EXCEPTING the Divina Commedia, there is no modern poem which stands so much in need of a commentary as Paradise Lost. So early was this want felt, that in about a quarter of a century after its appearance, an edition was printed with notes by Patrick Hume, a native of North Britain. Nothing more was done till 1732, when the celebrated Dr. Bentley published an edition of the poem, with a comment, proceeding on the absurd hypothesis that Milton's amanuensis had taken advantage of his blindness to interpolate the poem largely, and these interpolations the critic affected to have discovered, and printed them in a different character. In a "Review of the Text of Paradise Lost," Dr. (afterwards Bishop) Pearce amply refuted these absurd fancies of the great classical critic. Shortly after, the Richardsons, father and son, published "Explanatory Notes on the Paradise Lost;" Warburton also gave the world some of his views respecting it, as likewise did some anonymous critics.

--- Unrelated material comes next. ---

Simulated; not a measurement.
{"title": "an adsorbed Rh atom taking Cl from the terrace, and leaving as RhCl, on Rh(111) with 1 Cl on the cell's terrace", "sort": "a metal adatom's uptake of a ligand, and its desorption", "process": "chemical etching, by neutral molecules or atoms in a vacuum, with no ions, light or solvent", "equation": "*Rh + *Cl → RhCl(g)", "notation": "A star marks an atom or group that is bound to the metal, and (g) one molecule in the gas. The adatom is written with every ligand that touches it, whether or not that also touches the terrace.", "surface": "Rh(111), with one Rh adatom as *Rh, and 1 further Cl on the terrace in each cell (1.0 per nm²). A learned potential relaxed 240 arrangements, and DFT 3 of the lowest that have just those ligands on the adatom, a further Cl near it and a whole terrace. The lowest that kept those ligands and the terrace in DFT is used, and another form may be lower.", "series": [{"series": "A metal's adatom takes a ligand from the terrace and desorbs (the element that it takes: Cl; the atoms of that element that it already has: 0; its other ligands, which are O atoms: 0; the atoms of that element on the cell's terrace: 1)", "what_changes": "the metal and its face", "here": "Rh on Rh(111)"}, {"series": "A metal's adatom takes a ligand from the terrace and desorbs (the metal and its face: Rh on Rh(111); the atoms of that element that it already has: 0; its other ligands, which are O atoms: 0; the atoms of that element on the cell's terrace: 1)", "what_changes": "the element that it takes", "here": "Cl"}, {"series": "A metal's adatom takes a ligand from the terrace and desorbs (the metal and its face: Rh on Rh(111); the element that it takes: Cl; its other ligands, which are O atoms: 0; the atoms of that element on the cell's terrace: 1)", "what_changes": "the atoms of that element that it already has", "here": 0}], "method": {"slab": "The slab was cut from the bulk crystal, with 4 atomic layers. The lowest 2 are held at the bulk's places. For this record DFT relaxed all but the 32 held atoms of the slab's 66 (Rh₆₅Cl), in a periodic cell of 10.71 by 10.71 Å at 120° (0.99 nm²) that is 22.5 Å high.", "dft": "Plane-wave PAW DFT, with a cutoff of 510 eV (around which the plane waves fade out), a 3×3 mesh of k-points centred on Γ, Gaussian smearing of 0.2 eV and a dipole correction. Each gas is one molecule in a box, at the same cutoff. Structures were converged on r²SCAN+rVV10's own forces, to 0.03 eV/Å unless a doubt says otherwise, by our optimiser, in which a learned potential only chooses the next point. Each energy is then a single point with a search for lower electronic states, magnetic ones included. That search keeps the metal's magnetic order.", "search": "Paths were searched with the potential PET-MAD (PET-MAD-S 1.6, learned from r²SCAN without spin), with D3(BJ) added. From 2 choices of reacting atoms it relaxed 95 poses with the bonds half made, tried to climb from 1 of them to saddles, and drove the bonds from 10 other starts, and found 10 paths, repeats included. The choices were of these sorts: with Cl pulled along the terrace; with Cl pulled off the terrace. 3 of the lowest paths were then tried in DFT. The record gives the lowest, preferring those without side reactions. Each saddle has a negative curvature in DFT, and was followed down on both sides. A lower path, or another reaction altogether, may exist. Beside those counts, a second search from 21 new starts, with another learned potential, offered DFT one further path. The path that is given came from it.", "zero_point_terms": "They are harmonic, from the vibrations of 8 atoms at and around the reacting bonds, with all the others held."}, "known_errors": ["This sort of step hasn't been checked against measurements. In a related check of 14 measured bonds of H, O, Cl and I atoms to metals, r²SCAN+rVV10 overbound by a mean 12% (28% in the four with a halogen), where RPBE erred by 5%.", "In six such steps whose site and path were searched again, from other seeds and harder, the barrier moved by a mean 0.08 eV (14%). It fell by about 0.2 eV in two, both in a layer, though one of those saddles proved to be another motion's. Of 82 that were searched at the two lowest coverages, 12 had barriers over 0.3 eV apart (60% of the mean barrier), though their energies to the gas agreed within that. In one, where they were 1.0 eV apart, the ligand came from different sides, since only one starting arrangement is searched for paths.", "Energies are electronic ones, extrapolated to no smearing, with no zero-point, thermal or entropy terms and no spin–orbit coupling. They hold for this slab and coverage, and the slab's size wasn't varied for this case.", "The adatom stands for one that a step edge, an ion or earlier etching has supplied, and the cost of making it isn't included. Real metals often etch through a thicker reacted layer, or as dimers and trimers, which weren't calculated."], "doubts": ["The leaving molecule has an open shell, for which semilocal DFT without spin–orbit coupling is less sure. That bears only on the energies to the gas.", "Some of these results are doubtful; see the notes after them."], "reacting_bonds": {"mechanism_searched": "The adatom binds one more Cl, which may also stay bound to the terrace. The path ends at the adsorbed RhCl, if that has a minimum, and the desorption is then given only as an energy.", "bonds_to_form": ["Rh65–Cl66"], "bonds_free_to_break_or_stay": ["Rh55–Cl66", "Rh50–Cl66"]}, "outcome": "One saddle was found on the path. The step's largest rise is from the surface before the step to the products apart. At the path's end the new ligand is on 1 terrace atom.", "values": [{"quantity": "barrier", "definition": "The energy of the saddle less that of the surface before the step.", "eV": {"r²SCAN+rVV10": 0.27, "rev-vdW-DF2": 0.25, "RPBE": 0.2}, "zero_point_term_to_add_eV": {"r²SCAN+rVV10": -0.02}}, {"quantity": "reverse barrier", "definition": "The energy of the saddle less that of the path's end.", "eV": {"r²SCAN+rVV10": 0.25, "rev-vdW-DF2": 0.27, "RPBE": 0.3}, "zero_point_term_to_add_eV": {"r²SCAN+rVV10": -0.01}}, {"quantity": "largest rise", "definition": "Each method's own largest rise from one state to a later one, between the reactants and the products, among the states that it calculated. In r²SCAN+rVV10 it's from the surface before the step to the products apart.", "eV": {"r²SCAN+rVV10": 4.25, "rev-vdW-DF2": 4.36, "RPBE": 3.08}, "agreement": "The slab's 2 methods with dispersion span 0.11 eV, or 3% of r²SCAN+rVV10's value.", "zero_point_term_to_add_eV": {"r²SCAN+rVV10": -0.03}}, {"quantity": "reaction energy", "definition": "The energy of the products apart less that of the surface before the step. It's negative where the step releases energy. The surface after was relaxed from this path's end, and may not be in its lowest form.", "eV": {"r²SCAN+rVV10": 4.25, "rev-vdW-DF2": 4.34, "RPBE": 2.97}, "agreement": "The slab's 2 methods with dispersion agree on the sign, and span 0.09 eV, or 2% of r²SCAN+rVV10's value. RPBE, without dispersion, has the same sign as r²SCAN+rVV10.", "zero_point_term_to_add_eV": {"r²SCAN+rVV10": -0.03}}, {"quantity": "reaction energy before anything leaves", "definition": "The energy of the path's end less that of the surface before the step. The path's end may not be the adsorbed product's lowest form.", "eV": {"r²SCAN+rVV10": 0.02, "rev-vdW-DF2": -0.02, "RPBE": -0.11}, "zero_point_term_to_add_eV": {"r²SCAN+rVV10": 0.0}}, {"quantity": "desorption energy of what leaves", "definition": "The energy of the products apart less that of the path's end. It includes the surface's relaxation afterwards, and no barrier to it was searched for. The path's end may not be the adsorbed product's lowest form.", "eV": {"r²SCAN+rVV10": 4.23, "rev-vdW-DF2": 4.36, "RPBE": 3.08}, "agreement": "The slab's 2 methods with dispersion agree on the sign, and span 0.13 eV, or 3% of r²SCAN+rVV10's value. RPBE, without dispersion, has the same sign as r²SCAN+rVV10.", "zero_point_term_to_add_eV": {"r²SCAN+rVV10": -0.03}}], "rate_constants": {"about": "log₁₀ of rates in s⁻¹ over one saddle at one site, by harmonic transition-state theory. Each takes its method's energies, and r²SCAN+rVV10's quantum vibrations of the atoms that the zero-point terms cover, with those under 50 cm⁻¹ raised to that. The spread is that of the methods with dispersion. It isn't the whole error, since tunnelling, other paths, anharmonic motion and the other atoms' entropy are left out. None is given where a barrier is too low for the theory, or from a molecule that the method binds by under 3kT. They haven't been checked against measurements, and 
{"O*": 16, "H*": 2.6, "MoO(Cp)*": 2.3, "MoCp(CO)2*": 0.16}, "most_limiting_step": "The face is still slowly filling with C and O, of which the doses remove less than they bring."}}, "optB88-vdW": {"outcomes": {"50 to 200 °C": "no growth of Mo, with solid MoO2 favoured", "225 to 375 °C": "self-limited growth, with solid MoO2 favoured", "400 to 650 °C": "self-limited growth"}, "°C": [100, 150, 200, 250, 300, 350, 400], "Mo in a cycle": [0, 0, 0, 1.3, 1.3, 1.3, 1.3], "Mo from the precursor alone, with no sink for its carbon": [0, 0, 0, 0, 0, 0, 0], "Mo from the precursor alone, if its residues can form solids, and its carbon graphite, with no barrier": [0, 0, 0, 0, 0, 0, 0], "C left in broken ligands by its first dose": [5.0, 4.7, 4.7, 4.7, 4.8, 4.9, 5.4], "at_200_°C_where_the_cycles_give_no_growth": {"left_on_each_nm2": {"O*": 16, "MoO(Cp)*": 2.3, "MoCp(CO)2*": 0.13}, "most_limiting_step": "The face is still slowly filling with C and O, of which the doses remove less than they bring."}}, "RPBE": {"outcomes": {"50 to 225 °C": "no growth of Mo, with solid Mo4O11 favoured", "250 to 300 °C": "self-limited growth, with solid Mo4O11 favoured", "325 to 650 °C": "self-limited growth"}, "°C": [100, 150, 200, 250, 300, 350, 400], "Mo in a cycle": [0, 0, 0, 0.27, 1.1, 1.1, 1.3], "Mo from the precursor alone, with no sink for its carbon": [0, 0, 0, 0, 0, 0.0086, 0], "Mo from the precursor alone, if its residues can form solids, and its carbon graphite, with no barrier": [0, 0, 0, 0, 2.3, 2.4, 22], "C left in broken ligands by its first dose": [4.5, 4.5, 4.5, 4.5, 4.6, 5.3, 8.5], "at_225_°C_where_the_cycles_give_no_growth": {"left_on_each_nm2": {"O*": 14, "MoO(Cp)*": 2.4}, "most_limiting_step": "The face is still slowly filling with C and O, of which the doses remove less than they bring."}}, "rev-vdW-DF2, if every adsorbate crowds every other": {"50 to 325 °C": "no growth of Mo, with solid C favoured", "350 to 650 °C": "no growth of Mo, with solid MoO2 favoured"}}, "one_simulated_cycle": {"about": "Cycle 5 of rev-vdW-DF2's simulation at 400 °C, on each nm². Only the largest amounts are given.", "doses": [{"dose": "Mo(CH2CHCH2)Cp(CO)2", "gases_given_off_less_taken_up": {"H2(g)": 5.2, "Mo(CH2CHCH2)Cp(CO)2(g)": -1.4, "CO2(g)": 0.66, "CO(g)": 0.65, "CpH(g)": 0.0062}, "left_after_its_purge": {"O*": 14, "C2*": 2.8, "MoCp(CO)2*": 1.2, "C*": 0.56, "CCHCHCC*": 0.15}}, {"dose": "O2", "gases_given_off_less_taken_up": {"CO2(g)": 12, "O2(g)": -12, "H2(g)": 1.5, "CO(g)": 0.12}, "left_after_its_purge": {"O*": 15, "MoO(Cp)*": 0.69}}, {"dose": "NH3", "gases_given_off_less_taken_up": {"O2(g)": 0.041}, "left_after_its_purge": {"O*": 15, "MoO(Cp)*": 0.69}}], "atoms_still_piling_up_in_each_cycle": {"C": 0.0086, "H": 0.0086}}, "simulated_window_up_to_400_°C": {"rev-vdW-DF2": "375 to 400 °C", "r²SCAN+rVV10": "none", "optB88-vdW": "400 °C", "RPBE": "325 to 400 °C", "agreement": "The functionals disagree on whether there is one.", "rev-vdW-DF2, if every adsorbate crowds every other": "none", "what the precursor's own deposition leaves of each window if its carbon can also become graphite with no barrier": {"rev-vdW-DF2": "375 to 400 °C", "optB88-vdW": "400 °C", "RPBE": "none"}, "caveat": "Within rev-vdW-DF2's window, a long dose of the precursor by itself favours solid C. It might go on decomposing on that solid, which the model can't show, so a real window may end far lower.", "solids_within_a_cycle": "At 400 °C rev-vdW-DF2 favours solid C after Mo(CH2CHCH2)Cp(CO)2, by 0.78 eV an atom; and MoO2 after O2, by 1.51 eV an atom; and MoO2 after NH3, by 1.24 eV an atom. The model keeps such atoms on top, for another dose to remove, so a real film may be less pure, or that solid.", "self-limited growth, without the window's other conditions": {"rev-vdW-DF2": "200 to 400 °C", "r²SCAN+rVV10": "200 to 400 °C", "optB88-vdW": "225 to 400 °C", "RPBE": "250 to 400 °C"}}}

In 1749 Dr. (afterwards Bishop) Newton published, in two volumes quarto, "Paradise Lost, with Notes of Various Authors," and in 1752 the remaining Poems of Milton, in one volume, of the same form. This was the earliest instance of what is called a Variorum edition, in the English language. Besides the works of his predecessors, including Addison, Newton had manuscript remarks on Paradise Lost of Dr.